## Assignment
Set down exactly the first line of the entries and every line after it, through the line with "Q: What does PBEsol give for a Co3Pd4(100)".

[Source data]
* * * * * * *
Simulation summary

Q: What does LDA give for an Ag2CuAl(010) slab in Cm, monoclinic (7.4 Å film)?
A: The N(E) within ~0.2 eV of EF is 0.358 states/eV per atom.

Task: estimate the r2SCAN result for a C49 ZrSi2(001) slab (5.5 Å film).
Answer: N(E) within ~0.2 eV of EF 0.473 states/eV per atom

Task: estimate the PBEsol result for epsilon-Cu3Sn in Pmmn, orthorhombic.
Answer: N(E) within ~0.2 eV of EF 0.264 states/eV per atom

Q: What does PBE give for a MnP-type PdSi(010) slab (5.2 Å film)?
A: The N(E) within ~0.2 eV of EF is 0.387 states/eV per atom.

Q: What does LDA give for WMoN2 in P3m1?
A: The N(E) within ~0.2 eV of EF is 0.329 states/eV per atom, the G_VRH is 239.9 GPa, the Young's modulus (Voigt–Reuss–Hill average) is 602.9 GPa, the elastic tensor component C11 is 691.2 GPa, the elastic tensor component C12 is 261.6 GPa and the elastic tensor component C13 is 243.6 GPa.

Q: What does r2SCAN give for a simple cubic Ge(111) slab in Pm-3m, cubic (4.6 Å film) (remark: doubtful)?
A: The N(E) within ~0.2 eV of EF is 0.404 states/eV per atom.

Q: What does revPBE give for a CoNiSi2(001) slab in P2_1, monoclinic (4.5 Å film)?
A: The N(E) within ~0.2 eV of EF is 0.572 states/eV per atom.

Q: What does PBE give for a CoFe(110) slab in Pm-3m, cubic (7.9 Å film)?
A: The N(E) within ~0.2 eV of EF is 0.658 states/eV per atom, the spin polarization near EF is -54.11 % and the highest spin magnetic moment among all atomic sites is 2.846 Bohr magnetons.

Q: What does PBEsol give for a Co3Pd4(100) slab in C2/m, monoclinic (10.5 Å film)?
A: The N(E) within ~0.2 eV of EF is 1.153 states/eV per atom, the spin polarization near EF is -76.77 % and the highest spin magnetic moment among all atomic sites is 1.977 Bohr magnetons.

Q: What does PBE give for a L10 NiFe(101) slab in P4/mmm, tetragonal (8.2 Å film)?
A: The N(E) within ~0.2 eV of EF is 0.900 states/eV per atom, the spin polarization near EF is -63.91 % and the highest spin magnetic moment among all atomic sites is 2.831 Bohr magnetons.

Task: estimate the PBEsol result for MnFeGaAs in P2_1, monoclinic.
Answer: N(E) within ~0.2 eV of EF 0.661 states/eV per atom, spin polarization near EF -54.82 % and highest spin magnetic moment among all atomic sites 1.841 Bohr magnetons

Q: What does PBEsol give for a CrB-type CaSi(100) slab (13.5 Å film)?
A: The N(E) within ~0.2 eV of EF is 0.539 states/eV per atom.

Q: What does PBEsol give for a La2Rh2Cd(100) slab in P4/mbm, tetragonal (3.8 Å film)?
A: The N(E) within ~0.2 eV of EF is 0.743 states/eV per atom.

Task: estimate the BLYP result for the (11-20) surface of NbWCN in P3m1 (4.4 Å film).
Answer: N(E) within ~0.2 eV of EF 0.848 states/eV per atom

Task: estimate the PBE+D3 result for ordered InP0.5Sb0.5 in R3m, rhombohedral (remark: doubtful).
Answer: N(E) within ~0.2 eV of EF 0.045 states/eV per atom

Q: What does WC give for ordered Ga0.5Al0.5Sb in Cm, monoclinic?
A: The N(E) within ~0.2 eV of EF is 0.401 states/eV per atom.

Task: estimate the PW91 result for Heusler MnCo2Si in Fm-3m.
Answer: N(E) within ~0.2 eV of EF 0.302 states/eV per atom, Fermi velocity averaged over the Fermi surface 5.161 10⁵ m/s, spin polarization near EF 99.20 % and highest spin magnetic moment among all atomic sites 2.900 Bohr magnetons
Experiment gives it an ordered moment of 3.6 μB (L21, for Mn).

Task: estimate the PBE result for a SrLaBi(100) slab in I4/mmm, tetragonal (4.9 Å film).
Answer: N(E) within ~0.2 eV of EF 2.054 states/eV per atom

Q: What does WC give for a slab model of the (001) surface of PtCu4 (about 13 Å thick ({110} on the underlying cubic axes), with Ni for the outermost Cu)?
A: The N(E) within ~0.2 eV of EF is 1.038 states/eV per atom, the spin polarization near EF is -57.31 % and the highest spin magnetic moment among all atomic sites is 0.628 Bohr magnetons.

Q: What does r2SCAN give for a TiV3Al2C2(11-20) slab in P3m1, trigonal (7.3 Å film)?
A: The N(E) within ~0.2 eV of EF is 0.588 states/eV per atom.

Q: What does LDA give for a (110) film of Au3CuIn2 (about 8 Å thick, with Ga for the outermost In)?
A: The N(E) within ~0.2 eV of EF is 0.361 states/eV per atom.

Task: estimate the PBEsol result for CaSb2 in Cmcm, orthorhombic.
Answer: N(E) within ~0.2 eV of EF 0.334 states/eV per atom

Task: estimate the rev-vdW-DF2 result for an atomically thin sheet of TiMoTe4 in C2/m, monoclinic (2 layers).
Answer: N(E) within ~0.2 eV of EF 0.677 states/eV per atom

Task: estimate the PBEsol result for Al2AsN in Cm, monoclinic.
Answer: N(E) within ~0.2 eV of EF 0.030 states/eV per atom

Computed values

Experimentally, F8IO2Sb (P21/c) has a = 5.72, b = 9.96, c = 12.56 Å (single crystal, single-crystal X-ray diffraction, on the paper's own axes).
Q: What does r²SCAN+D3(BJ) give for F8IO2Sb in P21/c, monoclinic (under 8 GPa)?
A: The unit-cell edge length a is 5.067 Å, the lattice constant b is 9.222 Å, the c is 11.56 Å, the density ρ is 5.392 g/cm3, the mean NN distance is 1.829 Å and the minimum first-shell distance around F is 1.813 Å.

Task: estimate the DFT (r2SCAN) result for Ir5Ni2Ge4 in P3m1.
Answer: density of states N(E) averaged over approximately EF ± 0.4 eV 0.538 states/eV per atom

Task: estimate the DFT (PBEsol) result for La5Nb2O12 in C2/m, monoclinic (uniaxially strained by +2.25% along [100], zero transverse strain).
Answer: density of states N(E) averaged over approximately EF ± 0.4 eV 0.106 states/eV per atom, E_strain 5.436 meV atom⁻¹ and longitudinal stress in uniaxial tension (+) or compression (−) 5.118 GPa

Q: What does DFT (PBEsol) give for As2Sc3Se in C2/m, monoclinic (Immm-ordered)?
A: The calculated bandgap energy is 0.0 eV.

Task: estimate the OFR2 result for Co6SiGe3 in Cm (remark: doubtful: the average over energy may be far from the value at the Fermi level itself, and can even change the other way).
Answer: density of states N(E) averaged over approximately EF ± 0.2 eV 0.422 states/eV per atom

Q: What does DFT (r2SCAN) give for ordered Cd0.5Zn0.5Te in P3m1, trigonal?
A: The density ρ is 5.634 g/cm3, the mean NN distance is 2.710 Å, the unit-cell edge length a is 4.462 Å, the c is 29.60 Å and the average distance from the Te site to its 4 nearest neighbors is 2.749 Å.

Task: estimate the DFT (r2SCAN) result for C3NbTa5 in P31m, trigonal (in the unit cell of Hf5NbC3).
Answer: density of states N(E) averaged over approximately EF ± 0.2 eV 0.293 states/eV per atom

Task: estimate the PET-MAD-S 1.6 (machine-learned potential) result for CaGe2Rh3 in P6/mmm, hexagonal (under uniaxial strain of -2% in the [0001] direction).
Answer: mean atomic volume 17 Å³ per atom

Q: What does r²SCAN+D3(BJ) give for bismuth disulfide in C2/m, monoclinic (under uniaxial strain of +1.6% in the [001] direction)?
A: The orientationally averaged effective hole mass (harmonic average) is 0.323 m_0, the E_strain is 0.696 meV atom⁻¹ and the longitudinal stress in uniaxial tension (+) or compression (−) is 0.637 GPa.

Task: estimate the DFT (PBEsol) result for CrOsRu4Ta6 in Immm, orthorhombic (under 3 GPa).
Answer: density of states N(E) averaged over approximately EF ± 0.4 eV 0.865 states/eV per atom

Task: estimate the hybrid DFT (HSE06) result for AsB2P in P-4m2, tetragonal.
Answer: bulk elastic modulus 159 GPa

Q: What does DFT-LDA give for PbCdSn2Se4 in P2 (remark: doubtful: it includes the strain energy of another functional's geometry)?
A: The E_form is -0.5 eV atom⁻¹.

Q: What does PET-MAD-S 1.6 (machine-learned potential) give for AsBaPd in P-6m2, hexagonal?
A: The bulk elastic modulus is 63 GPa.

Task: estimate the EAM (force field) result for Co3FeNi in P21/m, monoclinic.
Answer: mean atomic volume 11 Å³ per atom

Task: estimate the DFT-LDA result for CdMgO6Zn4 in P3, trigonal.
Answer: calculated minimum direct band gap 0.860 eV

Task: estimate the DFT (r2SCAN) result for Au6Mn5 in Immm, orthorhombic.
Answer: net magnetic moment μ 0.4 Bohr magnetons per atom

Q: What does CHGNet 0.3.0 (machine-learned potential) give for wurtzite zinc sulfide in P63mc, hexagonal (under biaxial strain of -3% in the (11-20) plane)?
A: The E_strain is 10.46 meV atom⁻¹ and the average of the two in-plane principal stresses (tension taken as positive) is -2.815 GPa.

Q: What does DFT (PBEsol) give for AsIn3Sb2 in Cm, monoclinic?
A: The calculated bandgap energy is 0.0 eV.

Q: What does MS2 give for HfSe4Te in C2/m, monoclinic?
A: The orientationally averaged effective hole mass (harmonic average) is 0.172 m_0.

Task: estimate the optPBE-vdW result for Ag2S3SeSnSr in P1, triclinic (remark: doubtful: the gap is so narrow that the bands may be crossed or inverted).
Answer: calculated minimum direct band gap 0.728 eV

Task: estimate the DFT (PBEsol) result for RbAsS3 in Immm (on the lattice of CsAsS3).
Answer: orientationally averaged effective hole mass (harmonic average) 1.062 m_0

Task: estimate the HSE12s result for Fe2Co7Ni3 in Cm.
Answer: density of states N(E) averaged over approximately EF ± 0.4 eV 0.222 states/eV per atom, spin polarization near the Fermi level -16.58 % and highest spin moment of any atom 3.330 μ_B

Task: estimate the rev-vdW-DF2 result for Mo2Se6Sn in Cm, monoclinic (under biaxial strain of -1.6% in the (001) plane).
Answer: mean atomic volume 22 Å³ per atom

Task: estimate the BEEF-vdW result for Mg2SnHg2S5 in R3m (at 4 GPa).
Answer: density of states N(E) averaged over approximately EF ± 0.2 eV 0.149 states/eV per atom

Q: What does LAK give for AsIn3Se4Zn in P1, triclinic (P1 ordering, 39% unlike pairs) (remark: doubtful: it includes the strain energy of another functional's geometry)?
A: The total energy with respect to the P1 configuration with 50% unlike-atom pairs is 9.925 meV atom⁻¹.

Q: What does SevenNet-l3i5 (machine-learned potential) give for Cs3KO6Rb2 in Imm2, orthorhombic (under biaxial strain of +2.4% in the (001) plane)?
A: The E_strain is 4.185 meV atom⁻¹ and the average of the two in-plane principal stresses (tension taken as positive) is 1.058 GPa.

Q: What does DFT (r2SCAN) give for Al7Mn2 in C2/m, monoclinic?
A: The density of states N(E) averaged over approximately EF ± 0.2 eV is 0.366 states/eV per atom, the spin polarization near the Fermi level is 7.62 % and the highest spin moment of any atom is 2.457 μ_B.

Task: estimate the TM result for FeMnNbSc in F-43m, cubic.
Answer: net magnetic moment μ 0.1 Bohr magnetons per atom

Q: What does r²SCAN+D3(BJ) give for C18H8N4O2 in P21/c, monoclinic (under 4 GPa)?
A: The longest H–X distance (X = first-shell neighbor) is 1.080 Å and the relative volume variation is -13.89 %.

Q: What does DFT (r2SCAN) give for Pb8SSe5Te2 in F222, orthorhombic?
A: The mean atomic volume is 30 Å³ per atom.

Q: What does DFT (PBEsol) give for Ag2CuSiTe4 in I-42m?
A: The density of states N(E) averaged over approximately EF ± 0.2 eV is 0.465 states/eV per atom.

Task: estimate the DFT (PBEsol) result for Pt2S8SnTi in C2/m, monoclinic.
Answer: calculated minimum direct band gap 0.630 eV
* * * * * * *
## Response to this exercise
Simulation summary

Q: What does LDA give for an Ag2CuAl(010) slab in Cm, monoclinic (7.4 Å film)?
A: The N(E) within ~0.2 eV of EF is 0.358 states/eV per atom.

Task: estimate the r2SCAN result for a C49 ZrSi2(001) slab (5.5 Å film).
Answer: N(E) within ~0.2 eV of EF 0.473 states/eV per atom

Task: estimate the PBEsol result for epsilon-Cu3Sn in Pmmn, orthorhombic.
Answer: N(E) within ~0.2 eV of EF 0.264 states/eV per atom

Q: What does PBE give for a MnP-type PdSi(010) slab (5.2 Å film)?
A: The N(E) within ~0.2 eV of EF is 0.387 states/eV per atom.

Q: What does LDA give for WMoN2 in P3m1?
A: The N(E) within ~0.2 eV of EF is 0.329 states/eV per atom, the G_VRH is 239.9 GPa, the Young's modulus (Voigt–Reuss–Hill average) is 602.9 GPa, the elastic tensor component C11 is 691.2 GPa, the elastic tensor component C12 is 261.6 GPa and the elastic tensor component C13 is 243.6 GPa.

Q: What does r2SCAN give for a simple cubic Ge(111) slab in Pm-3m, cubic (4.6 Å film) (remark: doubtful)?
A: The N(E) within ~0.2 eV of EF is 0.404 states/eV per atom.

Q: What does revPBE give for a CoNiSi2(001) slab in P2_1, monoclinic (4.5 Å film)?
A: The N(E) within ~0.2 eV of EF is 0.572 states/eV per atom.

Q: What does PBE give for a CoFe(110) slab in Pm-3m, cubic (7.9 Å film)?
A: The N(E) within ~0.2 eV of EF is 0.658 states/eV per atom, the spin polarization near EF is -54.11 % and the highest spin magnetic moment among all atomic sites is 2.846 Bohr magnetons.

Q: What does PBEsol give for a Co3Pd4(100) slab in C2/m, monoclinic (10.5 Å film)?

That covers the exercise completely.